Unfortunately, that also leads smart, sensible people to do horrifically stupid, risky, nonsensical things which relieve immediate (financial or political) pressures but which have been entirely "un-thunk" in terms of their end-state consequences.

Hyper-competition also intrinsically conflicts with hyper-regulation.

Last year I predicted that the weight of new regulations (written and unwritten), political instability, and economic realities would force financial institutions to give up their for-profit status to become utilities:

Financial Institutions will once again be lobotomized. Divided into two classes:
- Utilities (aka retail banking)
- Casinos (aka everything else)

"Utilities" are done for as a for-profit enterprise. Just like Amtrack and Con Ed, they will require permanent and heavy subsidy verging on nationalization to survive the tonnage of regulations which will be piled on.
Evidence continues to pour in to support this including:
  • More than 8,000 entries in the OCC's list of sanctions here. They are just one of a half-dozen governmental agencies which take enforcement actions against banks
  • 111 bank collapses in the past 12 months per the FDIC's Bank Failure website.

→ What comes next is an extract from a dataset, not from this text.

Crystal & Case & observed & Theory & Surface energy [J/m2] \\
\hline
orthorhombic-I ZrO2 & (011) face & ZrO2 (amorphous): mean surface energy 0.5 J/m² (surface in air, drop solution calorimetry) & r2SCAN+rVV10 & 1.80 \\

Twenty-six banks collapsed between 2000 and the end of 2007
  • Voluntary closure of a regional bank this week "in an extreme example of the frustration felt by many bankers as regulators toughen their oversight of the nation's financial institutions"
  • According to a Marakon report (source of the chart above), "only four US banks, or 10% of banking equity capital, are expected to generate returns above the cost of equity; a staggering 90% of banking capital is not performing"
But you ain't seen nothing yet. The above are mostly smaller institutions. The financial titans (Titanics?) are better at fighting and delaying, but trust me they are also bending under the weight. Their stock prices are beginning to reflect it.

UCSD professor Frank Partnoy yesterday published his opinion in the Financial Times with a piece titled "The coming world of smaller banks." He highlights not only the unavoidable reductions in share prices and headcounts, but more damningly, the unavoidable extinction (or drastic evolution) of the standard banking business model:
If all of the world’s major banks had failed during 2007-08, and regulators had permitted Apple, Facebook, Google and Microsoft to take over the economy’s capital allocation function, how would employment numbers have changed? Surely any neo-bank would hire smart lenders, traders, analysts and advisers, the people who have the strongest relationships with, and knowledge of, the institutions that demand or supply capital. But would they have hired all of them? Half? How many people would a new bank really need? Hedge funds take on traditional bank functions with a fraction of the employees.
He concludes:
[Banks] will occupy a smaller place in the economy and they will be less profitable. In a decade, there will be fewer professionals working on Wall Street than there are today.
If I map his comments onto my own, it becomes clear where the job losses will be. The "Financial Utilities" will be characterized by a low-skill, low-innovation, low-margin, high-volume business model. Since capital and information are almost entirely digital these days, there is nary a barrier to massive automation. The remaining jobs will be the folks keeping the computers humming and the 'relationship' people in high-touch areas like customer complaints and regulatory relations.